* What you will do
List the four assets that, according to the text on the Karora transaction, will be spun out to former Karora shareholders.

* Text for analysis
◇ ◇ ◇ ◇ ◇
In connection with closing of the Transaction, Karora will spin-out certain assets to former Karora shareholders, being its shareholding in Kali, a 1% lithium royalty on certain mining interests held by Kali, the right to receive future payments related to the sale of the Dumont asset and cash of A$6 million (C$5 million(2) ) to a newly formed SpinCo. Under the Arrangement, Karora shareholders will receive 0.30 of a SpinCo share for each Karora Share held.

Strategic Rationale & Highlights

1. Creation of a leading mid-tier gold producer

   -- Top 5 Australian gold producer with a pro forma market capitalization of 
      A$2.2 billion (C$1.9 billion2).8 
 
   -- Positioned as one of the largest unhedged Australian gold producer 
      providing investors with full exposure to gold prices following 
      Transaction completion.9 
 
   -- Flexibility and optionality from a combined total of five (5) mills and 
      6.9Mtpa of processing capacity in Western Australia. 
 
   -- Significant exploration upside through highly prospective 3,200km2 land 
      package across two of Western Australia's most prolific goldfields. 
 
   -- Best-in-class team with extensive resources and complementary underground 
      mining and exploration expertise. 
 
   -- Tremendous platform for future organic growth and optionality over nickel 
      co-production at Beta Hunt. 

2. Diversified production in Tier 1 jurisdiction

   -- Diversification across four (4) production centres in Western Australia. 
 
   -- Leveraging Westgold's established management team that has significant 
      experience in Western Australia. 
 
   -- Westgold's operating hub model is well-suited to optimizing value of 
      Karora's two (2) strategically located mills. 

3. Exciting organic growth pipeline

   -- Significant near-mine and regional-scale exploration opportunities 
      across Karora's assets provides exciting potential to realize major 
      resource growth at Beta Hunt / Higginsville. 
 
   -- Creates a strong organic growth pipeline when combined with Westgold's 
      highly prospective exploration ground in the Murchison region. 
 
   -- Option for growing nickel by-product production from Karora's Beta Hunt 
      asset.
◇ ◇ ◇ ◇ ◇
* Supplied information

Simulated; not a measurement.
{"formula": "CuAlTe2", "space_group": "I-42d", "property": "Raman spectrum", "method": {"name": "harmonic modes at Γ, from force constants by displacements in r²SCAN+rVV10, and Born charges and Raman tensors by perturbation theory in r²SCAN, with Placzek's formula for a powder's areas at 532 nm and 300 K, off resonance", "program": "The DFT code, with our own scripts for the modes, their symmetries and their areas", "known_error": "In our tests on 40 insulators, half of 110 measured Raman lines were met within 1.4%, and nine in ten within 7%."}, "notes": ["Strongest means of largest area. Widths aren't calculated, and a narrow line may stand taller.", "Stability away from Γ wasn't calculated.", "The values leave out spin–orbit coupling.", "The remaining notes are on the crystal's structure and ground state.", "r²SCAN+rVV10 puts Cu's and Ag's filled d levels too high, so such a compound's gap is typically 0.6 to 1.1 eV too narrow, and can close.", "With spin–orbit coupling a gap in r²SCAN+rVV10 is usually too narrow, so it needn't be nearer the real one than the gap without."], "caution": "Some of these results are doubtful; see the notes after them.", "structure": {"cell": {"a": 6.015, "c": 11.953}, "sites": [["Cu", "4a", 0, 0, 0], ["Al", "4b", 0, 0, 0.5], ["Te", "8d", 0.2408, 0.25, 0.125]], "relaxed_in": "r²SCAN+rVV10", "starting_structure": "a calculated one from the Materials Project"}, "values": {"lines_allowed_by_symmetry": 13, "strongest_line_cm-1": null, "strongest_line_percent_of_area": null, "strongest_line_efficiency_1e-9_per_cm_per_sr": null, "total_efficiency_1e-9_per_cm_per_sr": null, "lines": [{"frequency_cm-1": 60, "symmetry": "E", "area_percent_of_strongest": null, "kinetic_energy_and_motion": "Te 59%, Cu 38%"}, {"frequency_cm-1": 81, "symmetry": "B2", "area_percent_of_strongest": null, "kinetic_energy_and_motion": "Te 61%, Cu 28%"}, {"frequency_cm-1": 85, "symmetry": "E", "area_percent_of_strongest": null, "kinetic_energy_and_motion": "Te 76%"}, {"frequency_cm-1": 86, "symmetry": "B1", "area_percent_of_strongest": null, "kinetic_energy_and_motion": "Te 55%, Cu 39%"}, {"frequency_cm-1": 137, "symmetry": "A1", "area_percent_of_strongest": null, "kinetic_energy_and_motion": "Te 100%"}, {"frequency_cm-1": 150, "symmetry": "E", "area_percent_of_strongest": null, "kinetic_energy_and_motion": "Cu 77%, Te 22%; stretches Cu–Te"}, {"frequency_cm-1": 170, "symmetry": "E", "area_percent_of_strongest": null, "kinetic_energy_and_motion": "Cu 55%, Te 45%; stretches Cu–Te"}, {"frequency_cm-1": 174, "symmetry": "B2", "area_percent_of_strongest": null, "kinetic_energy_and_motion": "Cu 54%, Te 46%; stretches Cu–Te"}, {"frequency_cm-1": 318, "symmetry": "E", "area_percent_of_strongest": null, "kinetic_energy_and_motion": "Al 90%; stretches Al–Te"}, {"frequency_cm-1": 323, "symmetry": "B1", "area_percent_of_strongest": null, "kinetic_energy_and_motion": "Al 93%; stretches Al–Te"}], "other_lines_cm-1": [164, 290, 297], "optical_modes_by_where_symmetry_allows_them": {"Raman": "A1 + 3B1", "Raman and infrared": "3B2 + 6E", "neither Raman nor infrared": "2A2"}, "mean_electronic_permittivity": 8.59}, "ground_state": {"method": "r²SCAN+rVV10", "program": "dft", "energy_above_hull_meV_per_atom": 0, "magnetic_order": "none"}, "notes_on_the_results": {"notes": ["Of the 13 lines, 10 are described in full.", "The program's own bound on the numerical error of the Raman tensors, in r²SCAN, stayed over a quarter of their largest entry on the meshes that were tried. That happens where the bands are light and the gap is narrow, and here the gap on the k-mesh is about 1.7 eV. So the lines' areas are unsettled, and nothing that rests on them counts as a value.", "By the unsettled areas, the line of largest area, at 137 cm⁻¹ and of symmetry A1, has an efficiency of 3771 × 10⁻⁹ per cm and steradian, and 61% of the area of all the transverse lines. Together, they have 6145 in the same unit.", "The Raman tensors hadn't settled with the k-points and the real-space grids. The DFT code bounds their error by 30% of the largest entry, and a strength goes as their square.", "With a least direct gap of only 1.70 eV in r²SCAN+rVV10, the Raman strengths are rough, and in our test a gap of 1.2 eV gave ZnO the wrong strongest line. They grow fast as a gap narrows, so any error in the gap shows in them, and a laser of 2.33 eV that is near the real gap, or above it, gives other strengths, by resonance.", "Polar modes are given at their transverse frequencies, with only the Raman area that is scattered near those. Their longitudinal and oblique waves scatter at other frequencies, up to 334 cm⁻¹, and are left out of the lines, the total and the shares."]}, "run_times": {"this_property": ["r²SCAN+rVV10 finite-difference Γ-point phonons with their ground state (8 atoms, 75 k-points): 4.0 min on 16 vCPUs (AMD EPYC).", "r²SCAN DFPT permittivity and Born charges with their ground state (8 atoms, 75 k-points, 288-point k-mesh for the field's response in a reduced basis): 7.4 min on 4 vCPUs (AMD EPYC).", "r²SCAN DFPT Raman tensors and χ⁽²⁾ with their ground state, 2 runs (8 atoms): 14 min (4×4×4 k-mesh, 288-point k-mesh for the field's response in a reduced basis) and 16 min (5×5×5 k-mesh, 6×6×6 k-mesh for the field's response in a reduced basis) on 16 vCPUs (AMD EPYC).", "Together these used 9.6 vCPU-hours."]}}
◇ ◇ ◇ ◇ ◇
* Solution
- Karora's shareholding in Kali
- A 1% lithium royalty on certain mining interests held by Kali
- The right to receive future payments related to the sale of the Dumont asset
- Cash of A$6 million (C$5 million)